Hydrostor Receives Funding for New A-CAES Project

A Canadian company that has led design efforts for advanced compressed air energy storage (A-CAES) systems has received funding for development of a new 300-500-MW A-CAES facility.

Hydrostor, based in Toronto, Ontario, on April 15 announced a commitment of about $4 million for the project, which would be built in Canada, from Natural Resources Canada’s (NRCan’s) Energy Innovation Program and Sustainable Development Technology Canada.

Hydrostor on Thursday said the money will be used “to complete essential engineering and planning, and enable Hydrostor to take critical steps toward construction.” The company said the project will be modeled after Hydrostor’s commercially operating Goderich storage facility and provide up to 12 hours of long-duration energy storage.

Hydrostor’s A-CAES facility in Goderich, Ontario, came online in 2019 and was honored with a POWER Top Plant award in 2020. Courtesy: Hydrostor

The Goderich facility in Ontario, which came online in 2019, received a Top Plant award from POWER and was profiled in the September 2020 issue.

Hydrostor also is developing a large-scale A-CAES project in Rosamond, California, which the company has said could be online as early as 2024. The company in 2015 completed the Toronto Island Demonstration Facility, which was the world’s first grid-connected diabatic-CAES facility, serving Toronto Hydro.

Government Support

“We are grateful for the federal government’s support of our long-duration energy storage solution that is critical to enabling the clean energy transition,” said Curtis VanWalleghem, CEO of Hydrostor. “This made-in-Canada solution, with the support of NRCan and Sustainable Development Technology Canada, is ready to be widely deployed within Canada and globally to lower electricity rates and decarbonize the electricity sector.”

Hydrostor, a private company founded in 2010, has said its A-CAES system “supports Canada’s green economic transition by designing, building, and operating emissions-free energy storage facilities, employing the people, suppliers, and technologies from the oil and gas sector.”

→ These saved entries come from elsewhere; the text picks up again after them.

Estimates, from a fitted model

For each compound: ML-estimated E_g [electron volts]; ML-estimated thermal conductivity [W/m·K]; ML-estimated Debye temperature [K]; ML-estimated volume per atom [Å³]
Mn₀.₉₈Ag₀.₀₂Te is 1.59, 2.29, 190, 26.3
Rb0.4Cs0.6SbTe2 is 0.57, 0.485, 130, 39.8
P63 KBi3F10 is 4.52, 0.76, 240, 14.72
CeZn₂.₈₅Ba₀.₁₅P₃ is 0.46, 2.47, 330, 20.3
Sr2GdTbTe5 is 1.30, 0.78, 190, 33.8
CsH2(AsO3)3 is 4.78, 2.03, 310, 13.98
Ca₃Cd₂Br₂O₄ is 3.67, 2.51, 300, 17.50
AgBrIn₂S₃ is 2.02, 0.76, 190, 24.2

ML-DFT (r2SCAN) predicts that Ag3AsS3 (space group P213, cubic) has a valence band DOS mass of 4.5 m0.
ML-hybrid DFT (HSE06) gives Li4MgO8 (space group Cm, monoclinic) a valence band DOS mass of 5.9 m0.
ML-r²SCAN+rVV10 gives C11H12N4 (space group C2/c) a valence band DOS mass of 8.3 m0.
ML-hybrid DFT (HSE06) predicts that CuN2O6 (space group Pmc21, orthorhombic) has a valence band DOS mass of 6.3 m0.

“Investing in clean technology will lower emissions and increase our competitiveness,” said the  Honorable Seamus O’Regan Jr., Canada’s Minister of Natural Resources. “Investing in clean technology will lower emissions and increase our competitiveness. This is how we get to net zero by 2050.”

Long-Duration Energy Storage

Hydrostor describes its technology as “a long-duration energy storage system that combines components from existing energy systems to create an advanced, emissions-free storage system that is low-impact, cost-effective, and can be located where the grid needs it.” The company touts A-CAES as a “scalable, reliable and bankable energy storage solution for utilities and regulators.”

The system works by utilizing renewable energy, or excess power from the grid, to compress air. The compressed air is then funneled into underground, purpose-built caverns, displacing water and creating storage capacity. Heat created by this process is captured and stored to reheat the compressed air when energy is needed.